It may be a comedy, but Warner Bros.’ Two and a Half Men for the CBS TV network has had its fair share of drama.

With the start of the new U.S. fall season, we’ve been wondering how the post-Charlie Sheen Men, now starring Ashton Kutcher, would fare internationally. Sure, Kutcher is an international movie star, but would the cast change hurt the studio’s international sales?

While Warner Bros. declined to comment for this article, it seems the recent international ratings speak for themselves – with the show breaking records in many English-speaking territories.

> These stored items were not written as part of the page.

Simulation summary

Cd3I2O12Pb2Se4 (space group P2/c)
functional: DFT-r2SCAN
nearest-neighbour bond length d(Se–O): 1.68 Å
nearest-neighbour bond length d(Cd–O): 2.28 Å
nearest-neighbour bond length d(Pb–O): 2.41 Å
nearest-neighbour bond length d(Pb–I): 3.45 Å

Au3BaGa (space group I4mm)
functional: DFT-r2SCAN
nearest-neighbour bond length d(Au–Ga): 2.52 Å
nearest-neighbour bond length d(Ba–Au): 3.43 Å

RbSr2OsO5 (space group Immm)
functional: DFT-r2SCAN
nearest-neighbour bond length d(Os–O): 1.95 Å
nearest-neighbour bond length d(Sr–O): 2.46 Å
nearest-neighbour bond length d(Rb–O): 3.03 Å

C12H17NO4 (space group P-1)
functional: r²SCAN+rVV10
nearest-neighbour bond length d(H–O): 0.97 Å
nearest-neighbour bond length d(H–N): 1.02 Å
nearest-neighbour bond length d(C–H): 1.09 Å
nearest-neighbour bond length d(C–N): 1.30 Å
nearest-neighbour bond length d(C–O): 1.30 Å
nearest-neighbour C–C distance: 1.38 Å

K2MgI4 (space group P21/m)
functional: r²SCAN+rVV10
nearest-neighbour bond length d(Mg–I): 2.71 Å
nearest-neighbour bond length d(K–I): 3.49 Å

Pd6Pt5Zr (space group Immm)
functional: DFT-r2SCAN
nearest-neighbour Pt–Pt distance: 2.74 Å
nearest-neighbour Pd–Pd distance: 2.77 Å
nearest-neighbour bond length d(Pd–Pt): 2.78 Å
nearest-neighbour bond length d(Zr–Pd): 2.78 Å

Fe(C3H6O)2(SCN)2 (space group P-1)
functional: r²SCAN+rVV10
nearest-neighbour bond length d(H–C): 1.09 Å
nearest-neighbour bond length d(N–C): 1.17 Å
nearest-neighbour bond length d(C–O): 1.23 Å
nearest-neighbour bond length d(C–S): 1.63 Å
nearest-neighbour bond length d(N–Fe): 2.04 Å

Ba3Pd4Ag2 (space group C2/m)
functional: DFT-r2SCAN
nearest-neighbour bond length d(Pd–Ag): 2.72 Å
nearest-neighbour bond length d(Ba–Pd): 3.01 Å

RbTe2Ti (space group C2/c)
functional: r²SCAN+rVV10
nearest-neighbour bond length d(Ti–Te): 2.67 Å
nearest-neighbour bond length d(Rb–Te): 3.77 Å

F6Ge2Sr (space group C2/c)
functional: DFT-r2SCAN
nearest-neighbour bond length d(Ge–F): 1.85 Å
nearest-neighbour bond length d(Sr–F): 2.47 Å

AlHfPt (space group P-62m)
functional: DFT-r2SCAN
nearest-neighbour bond length d(Pt–Al): 2.58 Å
nearest-neighbour bond length d(Hf–Pt): 2.80 Å

AgBi2Pd6 (space group C2/m)
functional: DFT-r2SCAN
nearest-neighbour Pd–Pd distance: 2.74 Å
nearest-neighbour bond length d(Pd–Bi): 2.76 Å
nearest-neighbour bond length d(Pd–Ag): 2.81 Å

In the U.S., the series’ first two new episodes won their timeslot. The first episode garnered an audience of 28.7 million, an all-time series high. The audience for its second episode – though significantly smaller — was still strong, maintaining over 20.53 million viewers.

Critics are almost universally praising Kutcher’s seamless transition into the starring role. They’re also marveling at the fact that the show is maintaining its popular and well-known punchlines (most of which revolve around a womanizing main character).

And the success seems to be translating internationally.

Canada’s CTV scored an estimated audience of 4.90 million with the season premiere of Men. It represented the largest audience ever for the series in Canada, and was among the biggest TV draws of 2011.

The premiere episode also garnered its highest-ever ratings ever in Australia, pulling in 2.3 million viewers on Channel Nine.

And in England, the premiere episode of Men was watched by more than 800,000 viewers on Comedy Central  — representing the UK digital channel’s largest-ever audience.

While it’s highly unlikely that subsequent episodes will retain the record-breaking audience shares of the premiere, it looks as though the easy transition from Sheen to Kutcher means that internationally, Two and a Half Men won’t suffer too much because of its lost man.